Tally the lines in the entries below where the string "oxide" occurs. Reply with the total alone.

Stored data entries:
"""
{"compound": "ZrTiSi2", "space_group": "Pmm2", "system": "at 9 GPa", "method": "PBEsol", "density of states within about 0.4 eV of the Fermi level [states/eV per atom]": 0.521}
{"compound": "Y10CdAg", "space_group": "Cmmm", "method": "PBEsol", "density of states within about 0.4 eV of the Fermi level [states/eV per atom]": 1.405, "energy relative to the I4/mmm order [meV/atom]": -0.772}
{"compound": "NiAs-type TiTe", "space_group": "P63/mmc", "method": "N12", "density of states within about 0.2 eV of the Fermi level [states/eV per atom]": 0.554, "mean Fermi velocity [10⁵ m/s]": 2.191}
{"compound": "C4H4GaI3N2", "space_group": "P-1", "system": "+0.8% biaxial strain in the (001) plane", "method": "HSE06+D3(BJ)", "remark": "doubtful", "mean electron mass [m_e]": 5.02}
{"compound": "C6I2N4Te2", "space_group": "P21/c", "system": "6 GPa", "method": "r²SCAN+D3(BJ)", "volume [Å³/atom]": 14.3}
{"compound": "rubidium lanthanum rhenium nitride (Rb2LaReN4)", "space_group": "I-4", "system": "0.5 GPa", "method": "HSE06", "remark": "doubtful: two programs disagree under PBEsol", "shortest distance from N to its first shell of neighbours [Å]": 1.816, "longest distance from N to its first shell of neighbours [Å]": 1.816}
{"compound": "InGaSb2", "space_group": "P3m1", "method": "vdW-DF2", "remark": "without LO-TO splitting", "top optical phonon [cm-1]": 173}
{"compound": "intermetallic TiPt2Al5", "space_group": "I4/mmm", "system": "-1.2% [100] uniaxial strain", "method": "PBEsol", "density of states within about 0.2 eV of the Fermi level [states/eV per atom]": 0.305, "energy relative to the unstrained cell [meV/atom]": 1.187, "uniaxial stress, positive in tension [GPa]": -2.178}
{"compound": "Hf2SnS5Se", "space_group": "P3m1", "method": "PET-OMat-S+D3(BJ) (machine-learned potential)", "energy of formation [eV/atom]": -1.26}
{"compound": "rhodium boride (Rh2B3)", "space_group": "P63/mmc", "method": "MS-B86bl", "density of states within about 0.2 eV of the Fermi level [states/eV per atom]": 0.432}
{"compound": "barium gold nitride (Ba2AuN)", "space_group": "Cmcm", "system": "under biaxial strain of -2% in the (001) plane", "method": "r²SCAN", "energy relative to the unstrained cell [meV/atom]": 6.091, "mean in-plane stress, positive in tension [GPa]": -1.803}
{"compound": "Ni12AlAgCu2", "space_group": "P-1", "method": "r²SCAN", "net moment [μB/atom]": 0.42}
{"compound": "intermetallic Ag4In3", "space_group": "I4/mmm", "method": "PBEsol", "volume [Å³/atom]": 19.4}
{"compound": "Fr2TiH6", "space_group": "P-3m1", "method": "RS-DDH", "calculated band gap [eV]": 3.80}
{"compound": "intermetallic HfMn2Ga4", "space_group": "Immm", "method": "r²SCAN", "density of states within about 0.2 eV of the Fermi level [states/eV per atom]": 0.453, "spin polarisation near the Fermi level [%]": -29.92, "largest spin moment on one atom [μB]": 3.700}
{"compound": "HfZrTi2Mn2Ru2", "space_group": "P-4m2", "method": "SevenNet-l3i5 (machine-learned potential)", "volume [Å³/atom]": 15.5}
{"compound": "WAl4", "space_group": "I4/m", "method": "HSE06", "density of states within about 0.2 eV of the Fermi level [states/eV per atom]": 0.378}
{"compound": "intermetallic Pt2Ni3Pb4", "space_group": "P3m1", "system": "3 GPa", "method": "HSE06", "density of states within about 0.2 eV of the Fermi level [states/eV per atom]": 0.361}
{"compound": "indium chromium oxide (In2CrO6)", "space_group": "I-42m", "method": "PBEsol", "bulk modulus [GPa]": 148}
{"compound": "lanthanum scandium aluminum oxide (La2ScAlO6)", "space_group": "I4/m", "method": "HSE06", "calculated smallest direct gap [eV]": 4.932}
{"compound": "intermetallic CoNi3Al2", "space_group": "P4mm", "method": "LDA (VWN)", "net moment [μB/atom]": 0.07}
{"compound": "double perovskite Sr2AlNbO6", "system": "under biaxial strain of +0.75% in the (111) plane", "method": "BEEF-vdW", "remark": "doubtful: the result may have an error that comes from the set-up or the analysis", "mean electron mass [m_e]": 0.99}
{"compound": "AlIn2N2P", "space_group": "P3m1", "method": "r²SCAN", "remark": "doubtful: the result may have an error that comes from the set-up or the analysis", "mean distance from the In site to its first shell of neighbours [Å]": 2.250}
{"compound": "CaIrO3-type Ga2O3", "experiment": "Ga2O3 (C2/m): volume 10.44 Å³/atom (273 K, diffraction)", "method": "GFN1-xTB (tight binding)", "volume [Å³/atom]": 10.3}
{"compound": "GaAlBAs3", "space_group": "Cm", "system": "constrained to the GaAlBP3 lattice", "method": "PBEsol", "elastic Debye temperature [K]": 415.4}
{"compound": "tin germanide (SnGe11)", "space_group": "C222", "method": "PET-OMat-S (machine-learned potential)", "elastic Debye temperature [K]": 305.7}
{"compound": "Co3P", "space_group": "I-4", "system": "on the lattice of Mn3P", "method": "PBEsol", "mean distance to the nearest neighbour [Å]": 2.203, "mean distance from the Co site to its first shell of neighbours [Å]": 2.516}
{"compound": "hcp Ru", "space_group": "P63/mmc", "system": "+1.6% biaxial strain in the (0001) plane", "experiment": "unstrained Ru (P63/mmc): volume 13.55 Å³/atom (diffraction)", "method": "HSE06", "volume [Å³/atom]": 13.5}
{"compound": "titanium antimonide (Ti2Sb)", "space_group": "P63/mmc", "method": "PBEsol", "density of states within about 0.2 eV of the Fermi level [states/eV per atom]": 1.283}
{"compound": "ordered Ta0.5Nb0.5Ni2", "space_group": "P-3m1", "method": "r²SCAN", "density of states within about 0.4 eV of the Fermi level [states/eV per atom]": 1.239}
{"compound": "TlSe-type In0.5Ga0.5Se", "space_group": "I4/mcm", "system": "under biaxial strain of +3.6% in the (001) plane", "method": "HSEsol+SOC", "energy relative to the unstrained cell [meV/atom]": 11.66, "mean in-plane stress, positive in tension [GPa]": 1.952}
{"compound": "calcium magnesium sulfide (CaMg2S3)", "space_group": "Immm", "method": "HSE06", "calculated band gap [eV]": 4.12}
"""
Result: 2